Saturday, March 03, 2012

expert and a half...

I am still slowly recovering from my table saw injury, and finding that with fingers disabled, my mind is less acute. Should that come as a surprise to anyone but myself? I have tried dictation software but find that the corrections take nearly as much time as hunting and pecking away on the keyboard in the first place. So who knew that injuring my fingers would have such impact on the clarity of my thoughts?

K. Anders Ericsson, Psychologist at Florida State University, proposed the 10,000 hour rule that was popularized by Malcolm Gladwell in his book Outliers. According to the rule, it takes 10,000 hours to become truly expert at something whether playing chess, hockey, or viola. Gladwell offered the Beatles as an example. Ericsson offered as his first example two Hungarian educators, Lázló and Klara Polgár, who homeschooled their three daughters to become top ranked women's chess champions. The Polgárs wanted to challenge the notion that women couldn't succeed in fields that require spatial thinking, like chess.

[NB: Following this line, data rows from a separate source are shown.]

Crystal record: Mn2V4Si5 (Ibam)

The starting structure is that of V6Si5 (Ibam), with the V on one of its sites replaced by Mn.

Method
VASP relaxed the atoms and the lattice in PBE, with PBE PAW potentials (Si, V_pv, Mn_pv), a 520 eV cutoff, Gaussian smearing of 0.1 eV and 6×6×6 k-points along the computed cell's own vectors. The spins are collinear and spin–orbit coupling is left out, so no moment has an orbital part. An atom's moment is the part within a sphere round it, so the atoms' moments needn't add up to the cell's. In a test, such moments on V to Ni lay typically 0.2 to 0.4 μB from measured ordered moments. In a test, a search of spin orders like the one below ended with antiparallel spins for three in four known antiferromagnets, and with parallel ones for seven in eight ferromagnets.

Computing times, on virtual CPUs of a shared Intel Xeon server
Method | k-points | Work | Runs | Total CPU time
PBE (VASP) | 6×6×6 | 1 cell of 22 atoms, relaxed | 11 | 12 h
A total includes any relaxation, mostly from another method's geometry, and further runs for band edges, spin states, other properties or references, whose cells and meshes can differ.

The PBE formation energy is against the pure elements, each relaxed by the same method, and has no fitted corrections. In a test on known compounds, such values lay typically 0.05 eV per atom from measured enthalpies, and over 0.18 in one case of ten. It doesn't show whether the crystal is stable against other compounds.

Structure
The crystal is orthorhombic (Ibam). Its 22-atom cell in extended XYZ format, in Å:
22
Lattice="0 0 4.8082 7.323 0 0 -3.6615 8.2108 2.4041" pbc="T T T"
Si 0 0 1.202
Si 0 0 3.606
Si 2.211 4.676 2.404
Si 1.45 3.535 4.808
Si -1.45 3.535 2.404
Si 5.112 4.676 4.808
Si 2.908 1.008 2.404
Si 0.753 7.203 4.808
Si -0.753 7.203 2.404
Si 4.415 1.008 4.808
V 0 5.188 6.01
V 3.662 3.022 3.606
V 3.662 3.022 1.202
V 0 5.188 3.606
V 1.805 7.062 2.404
V 1.857 1.149 4.808
V 5.466 1.149 2.404
V -1.805 7.062 4.808
Mn 0.835 2.526 2.404
Mn 2.826 5.685 4.808
Mn 4.497 5.685 2.404
Mn -0.835 2.526 4.808

Spin moments in μB, in the same order of atoms:
PBE: 0.00 0.00 0.02 −0.02 −0.02 0.02 0.00 0.00 0.00 0.00 0.05 −0.05 −0.05 0.05 0.11 −0.11 −0.11 0.11 2.81 −2.81 −2.81 2.81

Results
Net spin moment of the 22-atom cell: PBE gives 0.00 μB
Formation energy: PBE gives −0.392 eV/atom
Volume: PBE gives 13.14 Å³ per atom

In PBE the state given has antiparallel spins that cancel, and no gap or one of under 0.1 eV. Its spins started with sizes of 4 μB on Mn. The crystal was first relaxed from a start with parallel spins, and two other patterns of signs were then tried at that geometry. The lower lay 17 meV per atom of Mn below the first state, so it was relaxed in its turn and is the one given. The first had antiparallel spins that don't cancel, with a net moment of 10.35 μB for this cell. An order that wasn't tried may lie lower. The relaxation kept the symmetry of the atoms and their starting spins. Any distortions of under 0.02 Å were then averaged out.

Tetragonal SrPbO2 from first principles

SrPbO2 was built from BaCaO2 (P-6m2; itself made from BaO by substitution) by replacing Ba by Sr, then relaxing it anew from a structure of space group P4/mmm, then replacing Ca by Pb.

PBEsol: plane-wave DFT (VASP), gave the structure
r2SCAN0: hybrid DFT (VASP), at the PBEsol geometry
MACE-MPA-0: machine-learned potential, relaxed for itself
r2SCAN: meta-GGA DFT (VASP), at the PBEsol geometry

Computing times, on virtual CPUs of a shared server
Method | k-points | One run
PBEsol (VASP) | 10×10×7 | 59 s on 1 CPU
r2SCAN (VASP) | 10×10×7 | 6.2 min on 1 CPU
r2SCAN0 (VASP) | 6×6×4 | 5.4 min on 8 CPUs
MACE-MPA-0 | n/a | under 1 s on 1 CPU
One run is the wall time to compute the 4-atom cell from scratch, at fixed geometry with those k-points, plus any analysis of its bands, orbitals and charges, which differs between methods.

A machine-learned potential finds that this structure, once disturbed, distorts and gains at least 27 meV per atom. Spin-orbit coupling is left out of the properties listed below, though the crystal holds Pb.

The crystal is tetragonal (P4/mmm). Its primitive cell in extended XYZ format, in Å:
4
Lattice="3.6521 0 0 0 3.6521 0 0 0 5.1334" pbc="T T T"
O 0 0 0
O 1.826 1.826 2.567
Pb 0 0 2.567
Sr 1.826 1.826 0

Sr has 6 O at 2.57 to 2.58 Å; Pb has 6 O at 2.57 to 2.58 Å.

At 0 K, PBEsol finds it unstable, with imaginary vibration at the zone centre (down to 141i cm⁻¹).

Property | Method and value
Band gap (eV) | PBEsol gives 0.14, r2SCAN0 gives 1.61, r2SCAN gives 0.47
Formation energy (eV/atom) | PBEsol gives −1.954, MACE-MPA-0 gives −1.988
Volume per atom (Å³) | PBEsol gives 17.12, MACE-MPA-0 gives 18.03
Bulk modulus (GPa) | PBEsol gives 98, MACE-MPA-0 gives 85
Harmonic-mean electron mass (m_e) | r2SCAN gives 0.130
Harmonic-mean hole mass (m_e) | r2SCAN gives 0.12
Shear modulus (GPa) | PBEsol gives 49, MACE-MPA-0 gives 40
Debye temperature from elasticity (K) | PBEsol gives 320, MACE-MPA-0 gives 293

The PBEsol gap is so narrow that the bands may be crossed or inverted.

Their youngest daughter became a grand master at age 15.

While the 10,000 hour rule may be a generalization, it is an interesting tool through which to examine American education.

By the time a child has attended school from kindergarten through high school he or she will have been in school a total of 16,380 hours (13 years times 180 days times 7 hours per day), time enough to become expert at something and at least well practiced at something else, but what too many children learn in school is that they don't like it much, and that there is no passion to be found within it. They may fill seats while their minds wander. Doing something for 10,000 hours leads nowhere if he child's attention is not purposefully engaged. Take TV for an example.

Can you imagine what our schools might become if they were more clearly targeted toward the accomplishment of greater things that captured the interest and attention of each and every child?

Make, fix and create...

2 comments:

Anonymous said...

Just back after too many days without the time to just sit and read, the first thing I find is your saw injury. Get well soon. And at least your students got an object lesson in saw safety.

Mario

Doug Stowe said...

Thanks, Mario. I am doing better by the day.